Path: news.mathworks.com!newsfeed-00.mathworks.com!newsfeed2.dallas1.level3.net!news.level3.com!postnews.google.com!c3g2000yqd.googlegroups.com!not-for-mail
From: roger <northsolomonsea@gmail.com>
Newsgroups: comp.soft-sys.matlab
Subject: Re: Faster and vectorized
Date: Thu, 29 Oct 2009 05:36:46 -0700 (PDT)
Organization: http://groups.google.com
Lines: 85
Message-ID: <618a4964-ef9e-44c8-8e1d-c9c4b73d7a14@c3g2000yqd.googlegroups.com>
References: <hcbr1h$ne0$1@fred.mathworks.com>
NNTP-Posting-Host: 195.193.213.214
Mime-Version: 1.0
Content-Type: text/plain; charset=ISO-8859-1
Content-Transfer-Encoding: quoted-printable
X-Trace: posting.google.com 1256819806 17876 127.0.0.1 (29 Oct 2009 12:36:46 GMT)
X-Complaints-To: groups-abuse@google.com
NNTP-Posting-Date: Thu, 29 Oct 2009 12:36:46 +0000 (UTC)
Complaints-To: groups-abuse@google.com
Injection-Info: c3g2000yqd.googlegroups.com; posting-host=195.193.213.214; 
	posting-account=BbKioQoAAAAt_SMfLTBT5PYUV9nQycia
User-Agent: G2/1.0
X-HTTP-UserAgent: Mozilla/4.0 (compatible; MSIE 7.0; Windows NT 5.1; 
	InfoPath.1; .NET CLR 2.0.50727; .NET CLR 1.1.4322; .NET CLR 3.0.04506.648; 
	.NET CLR 3.5.21022),gzip(gfe),gzip(gfe)
Xref: news.mathworks.com comp.soft-sys.matlab:580940


On Oct 29, 11:33 am, "Oleg Komarov" <oleg.koma...@hotmail.it> wrote:
> Dear all,
> i've been using a user defined function, written more than  one year ago, without any problem on small datasets.
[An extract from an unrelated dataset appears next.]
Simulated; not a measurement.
{"material": "amorphous Hf₄₉Sc₃₅La₁₆ oxide", "nominal_atomic_percent": {"Hf": 17.85, "La": 5.83, "O": 63.57, "Sc": 12.75}, "how_its_cells_were_made": "The learned potential PET-MAD-S 1.6 cooled 6 melts of about 100 atoms (starting temperature 4200 to 4500 K) at 92 to 98 K/ps, with its pressure corrected to DFT's, to 45% of their starting temperature, and then to 300 K in a few ps. VASP, in r²SCAN+rVV10 without spin, then relaxed each glass's atoms and volume at 0 K. Springs kept the hot anions from pairing. So fast a quench leaves more disorder than a real glass has, and the composition may really crystallise or unmix.", "cell": "Number 2 of 6. One cell's values scatter about the glass's.", "atoms_in_the_cell": {"Hf": 18, "La": 6, "O": 66, "Sc": 14}, "structure": {"method": "A learned potential's quench, last relaxed in r²SCAN+rVV10 by our DFT code.", "cubic_cell_side_angstrom": 11.15, "positions_angstrom": {"Hf": [[9.41, 5.56, 3.38], [10.19, 5.12, 0.33], [4.3, 0.87, 4.45], [3.45, 0.82, 8.78], [7.08, 5.71, 0.02], [0.83, 7.72, 1.11], [5.88, 8.66, 0.83], [8.98, 3.26, 8.81], [3.72, 3.74, 5.61], [7.47, 4.35, 5.85], [9.3, 7.87, 5.89], [1.14, 0.84, 4.02], [4.92, 3.02, 1.24], [7.12, 2.25, 3.41], [8.71, 9.41, 0.39], [2.86, 9.24, 3.16], [9.02, 0.64, 5.56], [3.62, 6.3, 0.22]], "La": [[10.02, 1.68, 1.56], [4.62, 6.22, 3.45], [11.02, 10.95, 9.26], [1.45, 4.31, 2.58], [6.61, 9.55, 4.28], [2.52, 9.29, 6.67]], "O": [[9.39, 3.93, 6.95], [8.73, 1.15, 3.56], [9.84, 3.2, 10.69], [2.45, 11.12, 10.21], [9.14, 9.2, 9.5], [2.86, 5.13, 4.39], [1.17, 9.03, 8.78], [10.22, 3.91, 2.29], [1.05, 8.2, 3.18], [10.96, 11.05, 2.91], [4.73, 1.93, 6.21], [8.86, 0.22, 0.04], [3.21, 7.8, 4.66], [3.77, 1.75, 0.46], [8.46, 6.03, 5.53], [7.89, 4.15, 3.79], [4.85, 8.75, 2.62], [5.57, 4.75, 5.21], [9.18, 7.58, 3.76], [3.63, 5.1, 9.8], [1.26, 2.01, 2.35], [1.0, 4.44, 0.29], [7.81, 8.39, 7.24], [6.87, 2.08, 1.37], [4.15, 4.49, 7.36], [7.54, 7.75, 10.96], [5.36, 1.43, 9.09], [0.4, 4.88, 8.83], [7.59, 2.29, 5.59], [1.73, 10.22, 4.68], [3.88, 9.99, 8.43], [10.99, 6.21, 2.01], [2.16, 9.51, 1.12], [7.15, 11.13, 6.52], [8.45, 5.6, 1.45], [6.96, 3.69, 7.81], [2.33, 2.63, 8.77], [9.97, 6.86, 7.67], [3.84, 4.63, 1.59], [5.59, 6.54, 1.18], [7.47, 9.31, 2.02], [6.44, 6.2, 9.21], [1.93, 0.39, 7.4], [0.06, 8.25, 5.57], [6.47, 10.24, 10.79], [8.99, 9.85, 4.92], [4.4, 10.18, 5.11], [1.63, 3.95, 6.5], [10.39, 9.02, 1.33], [0.54, 1.25, 11.06], [6.0, 4.01, 10.88], [3.1, 0.18, 2.89], [10.76, 2.17, 8.45], [9.68, 10.89, 7.32], [2.65, 6.84, 1.9], [10.58, 6.99, 10.69], [1.98, 7.24, 10.52], [8.7, 5.23, 9.85], [2.56, 2.09, 4.9], [7.99, 1.46, 8.89], [4.39, 8.12, 10.76], [1.62, 6.58, 7.13], [6.15, 0.49, 3.77], [11.07, 5.44, 4.68], [4.98, 2.72, 3.31], [10.93, 1.44, 5.44]], "Sc": [[1.03, 2.1, 6.98], [2.19, 0.59, 1.0], [10.49, 9.2, 3.5], [6.95, 0.97, 10.66], [0.76, 3.01, 10.06], [5.41, 4.56, 8.92], [2.39, 4.85, 8.22], [8.01, 10.23, 8.08], [1.42, 6.86, 4.91], [8.32, 7.24, 8.94], [0.47, 7.13, 8.95], [2.84, 9.17, 10.05], [10.95, 5.13, 6.78], [6.4, 1.7, 7.34]]}}, "density": {"method": "The volume that VASP's r²SCAN+rVV10 gave after the learned potential's quench.", "known_error": "It was 4% from the measured density (root mean square) in 45 oxide glasses and dense films.", "g_per_cm3": 6.87}, "thermal_conductivity": {"method": "Calculated by the harmonic theory of Allen and Feldman, in r²SCAN+rVV10 without spin, by our plane-wave PAW DFT code. That relaxed the cell's atoms again at its volume, to 0.003 eV/Å, and found its force constants by perturbation theory, at 500 eV and Γ. They were interpolated to 4×4×4 wavevectors, with the long-ranged forces of the Born charges. A mode's diffusivity sums its couplings to the others by the heat flux, and we gave that sum's delta function a Gaussian's standard deviation of 1.1 meV, which is four spacings of the lower half of the modes. The modes have Bose–Einstein statistics, and the structure is frozen at every temperature. Anharmonicity, the long free paths of sound waves, any electrons' heat and a film's interfaces are left out.", "known_error": "It usually reads low, and it failed its check on films. For about 55 bulk oxide glasses at room temperature, it gave a median 0.8 of the measured value, and 0.65 to 1.1 for eight in ten. About a quarter of those were measured as diffusivities, which we multiplied by our own heat capacities. For 19 oxide and nitride films the median was 0.8 too, but that range was 0.5 to 1.6, and it predicted the changes between one laboratory's films no better than assuming none. In–Zn and In–Ga–Zn oxides read 0.45 to 0.75, and no oxide of Hf or Zr could be checked. Other temperatures are nearly unchecked, and the cold values can be much lower still, as Si₃N₄'s was at 100 K.", "at_300_k_w_per_m_k": 0.789, "along_x_y_and_z_at_300_k_w_per_m_k": [0.792, 0.799, 0.776], "by_temperature_w_per_m_k": {"100 K": 0.383, "150 K": 0.536, "200 K": 0.651, "250 K": 0.732, "300 K": 0.789, "400 K": 0.859, "500 K": 0.897, "600 K": 0.919}}, "dielectric_response": {"method": "Perturbation theory in r²SCAN+rVV10 by our DFT code, on a shifted 2×2×2 mesh, with the ions' part from the harmonic modes at Γ. One soft mode can dominate that part in a cell.", "known_error": "These weren't themselves checked against measurements. In 356 oxide cells both constants were a median 2% above those of a method in VASP, whose static constant erred by about 25% against measured oxides. That one was 1.6 to 1.8 times too high for five of nine films with much La or Zr, and only 0.4 to 0.6 of the four highest measured constants, those of Nb₂O₅, SrTa₂O₆, LaLuO₃ and a bismuth borate.", "electronic_dielectric_constant": 4.21, "static_dielectric_constant": 21.0, "mean_born_charges_e": {"Hf": 4.79, "La": 4.2, "O": -2.48, "Sc": 3.73}}, "run_times": ["r²SCAN+rVV10 relaxation, perturbation theory with a field and Allen–Feldman sums in our DFT code (104 atoms): 831 s on 16 vCPUs (AMD EPYC)."]}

Since I started to work on a bigger dataset the computational time raised significanlty, i ask you therefore to help me to optimize this function.
>
> I need to compute weighted means (by row) grouped into classes
>
> Ssize = 100;
> % Example Inputs:
> % Generate Values
> Values = 10.*rand(Ssize); Values(ceil(100.*rand(Ssize/2))) = NaN;
> % Generate Weights
> Weights = 50000.*rand(Ssize); Weights(ceil(100.*rand(Ssize/2))) = NaN;
> % Generate  Classes to which values belong
> Class = floor(Ssize/10.*rand(Ssize));
>
> tic;
>     Out = WeMean(Values, Weights, Class);
> toc;
>
> % Elapsed time is 0.011368 seconds for Ssize = 100;
> % Elapsed time is 7.054131 seconds for Ssize = 1000;
>
> The number of elements raised by a factor of 100, the time  7.054131/0.011368 > 600.
> I let you imagine what happens if Ssize = 10000.
>
> % FUNCTION HERE
> function Out =  WeMean(Values, Weights, Class)
>
> % All three inputs might come from different datasets/computations so i need to "align" Class
> Class(isnan(Values) | isnan(Weights)) = 0; % Note that class doesn't have NaN by construction
>
> % Unique classes (0 is not a class)
> unC = setdiff(unique(Class), 0)';
>
> % Preallocate OUT
> Out = NaN(size(Values,1)+1, length(unC));
> % header row
> Out(1,:) = unC;
>
> % LOOP by class
> for i = 1 : length(unC)    
>    % Index the specific class
>     IDX = Class == unC(1,i);
>
>    % Filter the values and the weights which belong to the class
>     TempV = zeros(size(Values));
>     TempV(IDX) = Values(IDX);
>     TempW = zeros(size(Weights));
>     TempW(IDX) = Weights(IDX);
>     % Denominator by row
>     Den = sum(TempW, 2);
>     % Numerator by row
>     Num = sum(TempV.*TempW,2);
>     % weighted mean by row
>     Out(2:end,i) = Num./Den;
> end
>
> i tried to vectorize the summations (for the den and num computation) using accumarray. I avoided the loop with a subfunction which computed vectorized grouped sums. I reduced the computation time by half but accumulated eps (the approzimation is still far over e-15).
>
> Thanks in advance!
>
> Oleg

losing the temp arrays may make it a bit faster. other than that
you'll just have to live with the fact that matlab is slow with loops.

for i = 1 : length(unC)
   % Index the specific class
    IDX = Class == unC(1,i);

    % weighted mean by row
    Out(2:end,i) = sum(Values(IDX).*Weights(IDX),2)./sum(Weights(IDX),
2);
end